Isn't that a good thing? The film may start out juiceless, but at least halfway through it kicks into gear and provide the juice the audience craves.

But if you are the distributor, how do you show any of that juice without ruining the twist? You can't. The only thing you can show is the juiceless stuff. How can you expect to attract an audience with a boring, self indulgent story of a sensitive agoraphobic young man? Even if you got them into the theater, how do you keep them in the seats for the first 45 minutes? I stayed because IFP had a reception with free food and beer. I'm glad I stayed, because the last half of the film was hysterical.

But all of the juice comes AFTER the twist. How the hell do you market that? Something the film makers should have been thinking about... you know the distribs who see the film are thinking about it.

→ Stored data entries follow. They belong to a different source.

ML-DFT-r2SCAN predicts that a neutral N monovacancy in Y₃Re₁₀N₂₀ in Pmma, #51 (N-rich growth conditions) has an E_form of 0.0 eV.

ML-DFT-r2SCAN predicts that a (111) slab of ZnCu₈Sn₃Pd₄Au₂ in F4̄3m, #216 has a work function Φ of 4.6 eV.

ML-DFT-r2SCAN gives a (110) slab of Hf₂Ir₃Zn in P4mm, #99 a surface formation energy of 2.0 J/m².

ML-r²SCAN with HSE06 band edges predicts that an In monovacancy in SrIn₂S₄ in P2₁/c, #14 (remark: further charges may be stable) has a (+/0) CTL above the VBM of 1.2 eV.

ML-DFT-r2SCAN gives Nb₅MoCo₄ in P4/mmm, #123 a G of 70 GPa.

ML-r²SCAN+rVV10 with HSE06 band edges predicts that 1L-TiS₃/purple plague (111) (remark: this method failed a lab check) has an electron barrier height of 0.1 eV.

ML-DFT-r2SCAN predicts that Ni and Sn on each other's sites in Zr4Ni4Sn7 in I4/mmm (charge: 0) has an E_f (close antisite pair) of 1.7 eV.

ML-DD-RSH-CAM predicts that a W dopant on a Ta site in argyrodite-type Ag₇TaS₆ in Pc, #7 (remark: further charges may be stable) has a (0/-) CTL above the VBM of 1.8 eV.

ML-r²SCAN+rVV10 predicts that Ba₂W₂N₅ in Aem2, #39 has an intraband plasma frequency of 1.6 eV.

ML-r²SCAN+rVV10 with HSE06 band edges predicts that monolayer antimonene on Ir(100) (remark: this method failed a lab check) has an electron barrier height of 1.0 eV.

ML-r²SCAN with HSE06's shift predicts that amorphous germanium-silicon-antimony (15 at.% Ge, 13 at.% Si and 72 at.% Sb) (remark: a learned potential made the glass; this method failed a lab check) has a predicted Tauc gap energy ET of 0.3 eV.

ML-RPBE gives a (110) slab of CoFeB in Pnma, #62 an oxygen adsorption energy calculated with the RPBE functional of -0.6 eV.

ML-DFT-r2SCAN gives LaPdGa₅ in P4/mmm, #123 a predicted energy gap of 0.0 eV.

an ML model of a learned potential gives amorphous antimony-selenium-sulfur (22 at.% Sb, 20 at.% Se and 58 at.% S) a mass density (ρ) of 3.7 g/cm3.

ML-DFT-r2SCAN gives silicon(111) covered by MgEr, with Al segregation an interfacial energy of -0.5 J/m².

ML-r²SCAN+rVV10 with HSE06 band edges gives an interstitial Ru atom in CdGeS₃ in C2/m, #12 (under the most favorable growth conditions for the defect) (remark: further charges may be stable) a defect formation energy with EF halfway between the VBM and CBM of 2.5 eV.

ML-r²SCAN+D3 gives amorphous Ge36Si5S42Se17 (remark: a learned potential made the glass) a ΔE_form of -0.3 eV per atom.

ML-DFT-HSE06 gives MgCa₈Bi₆ in R3̄, #148 a high-frequency dielectric constant of 9.

an ML model of the study of adsorption in HSE06 (starting from r²SCAN's structures) gives the (110) surface of Ti5As4 in I4/m an energy of hydrogen adsorption with the Heyd–Scuseria–Ernzerhof (HSE06) functional of 0.0 eV.

ML-r²SCAN+rVV10 predicts that a (112̄3) slab of CoBi in P6₃/mmc, #194 has a work function Φ of 4.3 eV.

ML-r²SCAN+rVV10 with HSE06 band edges gives gold(111) on a lanthanum aluminate (112̄0) substrate an electron barrier height of 2.1 eV.

ML-DFT-PBEsol gives a (013) slab of Hf₃NbP₂ in Amm2, #38 a surface formation energy of 2.2 J/m².

ML-r²SCAN0 predicts that CaSO₄ in I4̄, #82 has a high-frequency dielectric constant of 2.1.

ML-DFT-r2SCAN gives gallium antimonide (001) covered by RhPb an interfacial energy of 0.3 J/m².

ML-DFT-HSE06 predicts that the (10-3) surface of SiAs4O12 in P21/c (from the bulk band edges) has an ionization potential (IP) of 10.4 eV.

ML-DFT-r2SCAN predicts that MnPtIn₄ in Amm2, #38 has a G of 32 GPa.

ML-r²SCAN with HSE06 band edges predicts that NiZn on 3C-SiC(001) (remark: this method failed a lab check) has an electron barrier height of 0.6 eV.

ML-HSE06 + SOC predicts that the junction between Cd₀.₈₇₅Mg₀.₁₂₅Te and CdSe₀.₅₆₂₅Te₀.₄₃₇₅, (110) orientation, at the in-plane lattice constant of CdTe (remark: this method failed a lab check) has a conduction-band edge of CdSe₀.₅₆₂₅Te₀.₄₃₇₅ above that of Cd₀.₈₇₅Mg₀.₁₂₅Te of -0.7 eV.

ML-DFT-r2SCAN predicts that Cu₂MoO₅ in C2/m, #12 (at a temperature of 300 K) has a phonon thermal conductivity of the isotopically pure crystal of 1.5 W m⁻¹ K⁻¹.

ML-r²SCAN+rVV10 predicts that P4/ncc Sr3SiO5(110) on Fddd Ag2SeO4(001) (remark: this method failed a lab check) has a work of interfacial separation of 1.2 J/m².

ML-DFT-HSE06 predicts that Ba₃P₂O₂S₆ in P3̄, #147 has a predicted energy gap of 3.6 eV.

ML-r²SCAN+U gives a (100) slab of Na₃CoO₃ in P1̄, #2 (from the bulk band edges) an ionization potential (IP) of 3.7 eV.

Does your script have enough juice? Is something exciting happening on every page? Have you heightened the drama and action? Squeezed every scene to get the last drops of juice from it? If you've pulled a punch, or worried that you may have taken something too far; you may not have taken it far enough. Every scene, every page, every action, every line of dialogue should be designed for maximum impact. Your script is supposed to be a roller coaster ride, not a merry-go-round. Write every script with enough juice for a whole litter of chihuahuas!